From issue: #27 Emerging Talent
Lê Nguyên Phương, Vở ô ly
In 1985, Phương’s father travelled to Siem Reap as a professional volleyball player, part of an athletic training camp for the Vietnamese military. A year later, he returned not as an athlete but as a soldier. The battle he took part in was one of many during a little-known border conflict that followed the fall of the Khmer Rouge. The Vietnamese government never officially acknowledged this phase of the war and has refused to recognise its veterans. As a result, Phương’s father has remained outside both national history and public memory.
In 2024, Phương returned to Siem Reap with his father. They visited former battlegrounds, shared a motel room, played volleyball and photographed one another. The project that emerged, titled Vở ô ly, draws on these new photographs alongside family archives, printed onto pages from Vietnamese school exercise books collected in Saigon. These grid-lined pages, once used by Phương during his own school years, become a structure for revisiting what he was taught, and for challenging the official narratives of war and masculinity he inherited. The printing process introduces misalignments that echo the visual logic of military grid systems used during the American War in Vietnam, offering a quiet counterpoint to state and colonial records.

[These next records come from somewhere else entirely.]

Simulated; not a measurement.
{"formula": "BaPdSn2Si", "space_group": "I4mm", "property": "Bader charges", "method": {"name": "r²SCAN, with Bader's analysis of the density", "program": "our DFT code", "known_error": "In our tests on over 100 crystals, our DFT code's and VASP's mean charges of an element differed by 0.01 e in the median, and by about 0.3 e at most, in perchlorates, where our DFT code's match a calculation with all the electrons."}, "notes": ["A Bader charge is not an oxidation state: in a salt it's usually smaller, and in an alloy it also counts how the atoms share the space.", "Our own script averages the atoms' charges, and gives any maximum of the density on a bond between two like atoms of a non-metal or metalloid to those atoms.", "Electrons between the atoms, as in an electride, count as an atom's unless the density has a maximum there.", "The values leave out spin–orbit coupling."], "structure": {"cell": {"a": 4.753, "c": 10.87}, "sites": [["Ba", "2a", 0, 0, 0], ["Pd", "2a", 0, 0, 0.368], ["Sn", "4b", 0, 0.5, 0.2441], ["Si", "2a", 0, 0, 0.5899]], "relaxed_in": "r²SCAN", "starting_structure": "a calculated one from the Open Quantum Materials Database"}, "values": {"mean_charges_e": {"Ba": 1.25, "Pd": -0.91, "Sn": 0.04, "Si": -0.42}, "mean_basin_volumes_Å3": {"Ba": 25.9, "Pd": 23.6, "Sn": 25.1, "Si": 23.0}}, "ground_state": {"method": "r²SCAN", "program": "our DFT code", "energy_above_hull_meV_per_atom": 45, "magnetic_order": "none"}, "run_times": {"this_property": ["Our DFT code, r²SCAN single point with Bader charges (5 atoms, 864 k-points): 21 s on 4 vCPUs (AMD EPYC)."]}}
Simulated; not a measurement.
{"formula": "Li2CO3", "space_group": "C2/c", "property": "relaxed structure and ground state", "method": {"name": "revPBE", "program": "dft", "in_general": "The crystal is relaxed with density functional theory in a plane-wave PAW code, using revPBE, a GGA functional, with spin. DFT starts from a learned potential's guess (PET-MAD or PET-OMat) where that lies near the starting structure, and from the starting structure too where the guess goes far. A few collinear magnetic orders are tried wherever a moment survives, and the relaxation keeps the starting symmetry unless such an order lowers it. All this is at 0 K, for perfectly ordered crystals, without zero-point energy, spin–orbit coupling, a Hubbard U or long-range dispersion forces."}, "values": {"volume_Å3_per_atom": 10.66, "density_g_per_cm3": 1.92, "formation_energy_eV_per_atom": -1.808, "band_gap_eV": 5.2, "least_direct_gap_eV": 5.35, "magnetic_order": "none"}, "structure": {"cell": {"a": 8.441, "b": 5.062, "c": 6.561, "beta": 114.14}, "sites": [["Li", "8f", 0.1999, 0.0484, 0.3413], ["C", "4e", 0, 0.5638, 0.25], ["O", "4e", 0, 0.818, 0.25], ["O", "8f", 0.1468, 0.4348, 0.3158]], "relaxed_in": "revPBE", "starting_structure": "a measured one from the Crystallography Open Database", "before_relaxation": {"space_group": "C2/c", "cell": {"a": 8.353, "b": 4.974, "c": 6.189, "beta": 114.68}, "sites": [["Li", "8f", 0.1955, 0.0557, 0.3312], ["C", "4e", 0, 0.5676, 0.25], ["O", "4e", 0, 0.8231, 0.25], ["O", "8f", 0.1468, 0.4366, 0.3136]]}}, "measured": ["Measured at an unlisted temperature: a = 8.353 Å, b = 4.974 Å, c = 6.189 Å and β = 114.68° (Idemoto et al., Journal of Physics and Chemistry of Solids, 1998; COD 9009642). The relaxed volume is 9.5% larger. In the measured cell, the relaxed fractional coordinates put every atom within 0.07 Å of its measured place."], "notes_on_the_results": {"notes": ["Relaxed Li₂CO₃: space group C2/c, 12 atoms in the primitive cell, 10.66 Å³ per atom, 1.92 g/cm³", "Neighbours: Li has 4 O at 1.93 to 2.09 Å [LiO₄ tetrahedron, angles 94 to 116°]. C has 3 O (1 at 1.29 and 2 at 1.31 Å). O1 has 1 C at 1.29 Å and 2 Li at 1.93 Å. O2 has 1 C at 1.31 Å and 3 Li (1 at 2.00, 1 at 2.04 and 1 at 2.09 Å). The shortest Li–Li distance is 2.79 Å.", "Formation energy: −1.808 eV per atom, from bcc Li (space group Im-3m), graphite (space group P6_3/mmc) and O₂ molecules.", "Magnetism: no moments survive from a start with parallel spins.", "Band gap (revPBE): 5.20 eV, indirect, from a point near k = (1, 0.27, 0) to a point near k = (0.35, 0, −0.13). The least direct gap is 5.35 eV, at a point near k = (0.45, 0, −0.22). Here k is in the reciprocal axes of the conventional cell."]}, "run_times": {"this_calculation": ["revPBE single point, 2 runs (12 atoms): 3 s (72 k-points, spin-polarised) and 3 s (320 k-points) on 4 vCPUs (AMD EPYC).", "revPBE relaxation, 2 runs (12 atoms): 3 s (75 k-points, 2 steps) and 12 s (72 k-points, 10 steps) on 4 vCPUs (AMD EPYC).", "revPBE single point with band energies, 2 runs (12 atoms, 75 k-points): 2 s (bands at 27 k-points) and 5 s (bands at 138 k-points) on 4 vCPUs (AMD EPYC).", "Together these used 1.9 vCPU-minutes."]}}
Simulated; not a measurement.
{"formula": "NHS7", "space_group": "Pnma", "property": "orbital make-up of the electronic states", "method": {"name": "r²SCAN+rVV10, with Löwdin's projections of the states", "program": "our DFT code", "known_error": "In our tests on 61 crystals, our DFT code and VASP agreed within 0.05 eV on a centre and 1 point on a share nine times in ten, but another choice of orbitals often changes a share by 10 to 60% of itself, and typically moves a centre by 0.1 eV, or by 0.3 for an early metal's d and 0.7 for a metal's p."}, "notes": ["Our DFT code projects the states on free atoms' orbitals, made orthogonal by Löwdin's method, and our own script averages over energy, so counts and shares are approximate.", "A shell's centre is the mean energy of the middle 80% of its filled states, over all its element's atoms, and its marks are the means around their 10% and 90% points. Its count includes its share of the bonds, so a formally empty shell has one too.", "Energies are from the valence-band top, and states are counted down to −12 eV. A shell may have gaps between its marks, so its centre is a mean and needn't be a level. Weight in a distant band can pull a mark far out, and the centre too.", "The shares of the highest filled and the lowest empty state are means over any states that are degenerate with them. Those within 0.3 eV can differ, since a flatter band nearby can outweigh that state.", "The rest of the states lies in shells that aren't named, such as most elements' outer s, or in no orbital, as between the atoms.", "The remaining notes are on the crystal's structure and ground state.", "In a crystal of molecules, the gap in r²SCAN+rVV10 was typically 35 to 45% narrower than by G₀W₀ in our tests."], "caution": "Some of these results are doubtful; see the notes after them.", "structure": {"cell": {"a": 7.746, "b": 13.183, "c": 7.579}, "sites": [["N", "4c", 0.2352, 0.25, 0.2121], ["H", "4c", 0.1041, 0.25, 0.1994], ["S", "4c", 0.3888, 0.25, 0.7975], ["S", "8d", 0.0271, 0.624, 0.1632], ["S", "8d", 0.1692, 0.6375, 0.7429], ["S", "8d", 0.2216, 0.5818, 0.9902]], "relaxed_in": "r²SCAN+rVV10", "starting_structure": "a measured one from the Crystallography Open Database"}, "values": {"filled_shells": {"N 2p": {"electrons_per_atom": 3.8, "centre_eV": -5.28, "lower_mark_eV": -10.4, "upper_mark_eV": -0.7}, "H 1s": {"electrons_per_atom": 0.5, "centre_eV": -7.53, "lower_mark_eV": -11.2, "upper_mark_eV": -1.2}, "S 3p": {"electrons_per_atom": 3.8, "centre_eV": -2.85, "lower_mark_eV": -7.0, "upper_mark_eV": -0.4}}, "shares_within_0.3_eV_of_the_valence_band_top_percent": {"S 3p": 85, "N 2p": 7, "the rest": 8}, "shares_within_0.3_eV_of_the_conduction_band_bottom_percent": {"S 3p": 75, "N 2p": 1, "the rest": 24}, "shares_of_the_highest_filled_state_percent": {"S 3p": 85, "N 2p": 5, "the rest": 10}, "shares_of_the_lowest_empty_state_percent": {"S 3p": 75, "N 2p": 1, "the rest": 24}}, "ground_state": {"method": "r²SCAN+rVV10", "program": "our DFT code", "energy_above_hull_meV_per_atom": 103, "magnetic_order": "none"}, "notes_on_the_results": {"notes": ["What a shell has below the lowest energy that is counted, as in the 2s bands of N, O and F, is left out, so its count can be short. That limit may run through a band here, so the marks and centres of N 2p and H 1s may depend on it.", "The remaining notes are on the crystal's structure and ground state.", "Learned potentials relaxed some other structures of this formula and put them higher, and DFT didn't calculate them, so one may still be lower."]}, "run_times": {"this_property": ["Our DFT code, r²SCAN+rVV10 single point with density of states (36 atoms, 48 k-points, 280-point k-mesh for the density of states): 84 s on 16 vCPUs (Intel Xeon)."]}}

Phương’s work explores collective memory and the ruptures within it, particularly where personal histories diverge from dominant national stories. His practice considers how memory is shaped, silenced and reactivated within families. Born in Hanoi in 2002, Phương is an artist and researcher working across the Asia-Pacific. His work has been shown at Objectifs in Singapore, the Angkor Photo Festival in Cambodia and the Museum of Australian Photography. He recently began a PhD at RMIT University in Melbourne.